The dancing lasts less than three minutes, but it’s just the fillip we need right now; a gem of a moment to pull focus in often otherwise blurry days. The Swan is a lockdown offering from Birmingham Royal Ballet. Relayed in split-screen, a pianist (Jonathan Higgins), cellist (António Novais) and dancer (Céline Gittens) – all in their separate homes – perform Mikhail Fokine’s The Dying Swan, with a surprise ending.

The short solo, set to Saint-Saëns’ Le Cygne, was created in 1905 for the legendary ballerina Anna Pavlova, and it captures the ephemeral otherworldliness of the ballerina’s art, as well as ballet’s enduring image of the fluttering, beautifully doomed white swan.

There’s great intimacy in inviting an audience into your home, close enough to Gittens to see the seams of her tights. Just as well, this solo is all about the details: the barely moving bourrées set to a gentle simmer, the slightest acceleration or pause in the swoop of her arms, the engrossing undulations of shoulder blades. There’s a single moment of melodrama when an arm is flung to the floor and Gittens looks like a silent-movie heroine.

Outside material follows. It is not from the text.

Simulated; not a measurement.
{"formula": "Pd(IO3)2", "space_group": "Pbca", "property": "the band gap in LAK, TASK, mTASK or HLE17, semilocal stand-ins for a hybrid", "method": {"name": "a meta-GGA made for gaps, starting from the crystal as relaxed in r²SCAN+rVV10", "program": "VASP 6.6.1", "settings": {"functional": "HLE17"}, "run_in": "HLE17", "in_general": "Each meta-GGA is self-consistent on the ground state's structure and magnetic order, without spin–orbit coupling. Against measured gaps, our mean signed errors for s–p semiconductors and for insulators over 4.5 eV were: TASK +0.1 and −0.5 eV, mTASK +0.4 and +0.5, LAK −0.2 and −2.4, HLE17 −0.3 and −1.7, and r²SCAN −0.6 and −2.5. All were low for oxides with empty d shells, and TASK averaged −0.7 in oxides and fluorides. VASP gives the levels, and our own scripts find the band edges. Any check in GPAW calls Libxc through a wrapper of our own for LAK and HLE17, and makes some of its PAW files afresh.", "caveats": ["HLE17's authors scaled its exchange and correlation empirically, partly to match semiconductors' measured band gaps, and this crystal may have been among those used."]}, "structure": {"cell": {"a": 5.858, "b": 5.947, "c": 14.876}, "sites": [["Pd", "4a", 0, 0, 0], ["I", "8c", 0.0355, 0.076, 0.3482], ["O", "8c", 0.1178, 0.6764, 0.6054], ["O", "8c", 0.1849, -0.0138, 0.4495], ["O", "8c", 0.2429, 0.7216, 0.2853]], "relaxed_in": "r²SCAN+rVV10", "starting_structure": "a measured one from the Crystallography Open Database"}, "values": {"band_gap_in_HLE17_in_eV": 1.28, "excess_of_the_least_direct_gap_over_the_band_gap_in_HLE17_in_eV": 0.13}, "notes_on_the_results": {"notes": ["Band gap in HLE17, by VASP, on the structure that r²SCAN+rVV10 gave: 1.28 eV, indirect, from the zone-boundary point k = (0.5, 0.5, 0.5) to a point near k = (0, 0.24, 0). The least direct gap is 1.41 eV, at a point near k = (0, 0.24, 0). Here k is in the reciprocal axes of the conventional cell.", "Band gap in r²SCAN+rVV10 itself, by our DFT code in the ground state: 1.37 eV, indirect, from the zone-boundary point k = (0.5, 0.5, 0.5) to a point near k = (0, 0.25, 0)."]}, "run_times": {"this_calculation": ["VASP, HLE17 ground state and band-edge search (36 atoms, 18 k-points): 22 min on 16 vCPUs (Intel Xeon)."]}}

A choreographic intervention by BRB director Carlos Acosta means this is no longer a dying swan but one who, in the final moments, raises her head, hand and heart in hope. It sounds cheesy, but it’s lovely. When a dancer herself is transported, so can we be, too.

There’s something pleasantly jarring about the combination of sublime art and prosaic domestic details – radiator, light switch, the pot plant Gittens brushes past as she dances into frame. This collision of the ordinary and the exceptional, the magical and mundane, brings human connection and fantastical escapism all in the space of 165 seconds.